Artisan Bread: What Is It and Why Bother About It? A Conversation With Don Sadowsky and Eli Colvin

"Artisan Bread" Mix

There are few things I like even more than making bread and one of them is talking about bread. So when my bread pal Don Sadowsky started one of his mind challenging –and insanely interesting– discussions around my favorite topic, bread, I was totally captured. The discussion revolved around threats to artisan bakers from supermarket bread labeled as artisan, so we decided to bring into the discussion a professional bread baker and not just anyone but Eli Colvin, the head baker of the acclaimed Model bakery and the initiator of the rEVOLUTION Bread project.

Eli Colvin

We asked ourselves, what does artisan mean and why did it suddenly become so relevant to some of us? The first time the term artisan is known to have appeared in the English language in the 16th century was referred to a “Few artysanys of gud occupation”, in other words, to a class of skilled manual workers such as carpenters, weavers, pottery and shoe makers. “It’s about making things with a high degree of skilled labour” says the owner of Gail’s Artisan Bakery, UK [source: Brett Ryder, An Artisan Article, Intelligent Life magazine July/August 2014].
Considering the origins of the term artisan, we can conclude that an artisan product is to be made by a skilled manual worker. And what is so fancy about that? Why is it suddenly so incredibly relevant that a food item like -just a random example- a loaf of bread is made by a person, and not by any person but an artisan, i.e. a person initiated to the craft of bread making?

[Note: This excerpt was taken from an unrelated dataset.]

First-principles data

r²SCAN gives the (103) surface of Rh2InGa (space group P4/mmm) a work function of 4.6 eV. r²SCAN predicts that the (0001) facet of Hf6In3N4 (space group P-6m2) has a work function of 4.0 eV. r²SCAN gives the (01-15) facet of N4SrZr3 (space group R-3m) a work function of 2.9 eV. r2SCAN+rVV10 gives the (1 2 0) facet of OSiYb3 (space group Pnma) a work function of 2.9 eV.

Probably the contemporary appeal of the term artisan applied to food in general, and bread in particular, is because food in general, and bread in particular, are increasingly made by machines rather than skilled artisans. So it is a little revolution, as Eli says, to buy that loaf of bread that does not come out of a factory but out of the hands of a real baker. And following Pollan way of thinking (Michael Pollan’s book “Cooked” is full of insights), it means giving ourselves more decisional power, because the independent baker made a loaf according to his knowledge and liking rather than following standardized factory procedures. By supporting that baker we are clearly standing for independence and for a closer connection to the production of our food.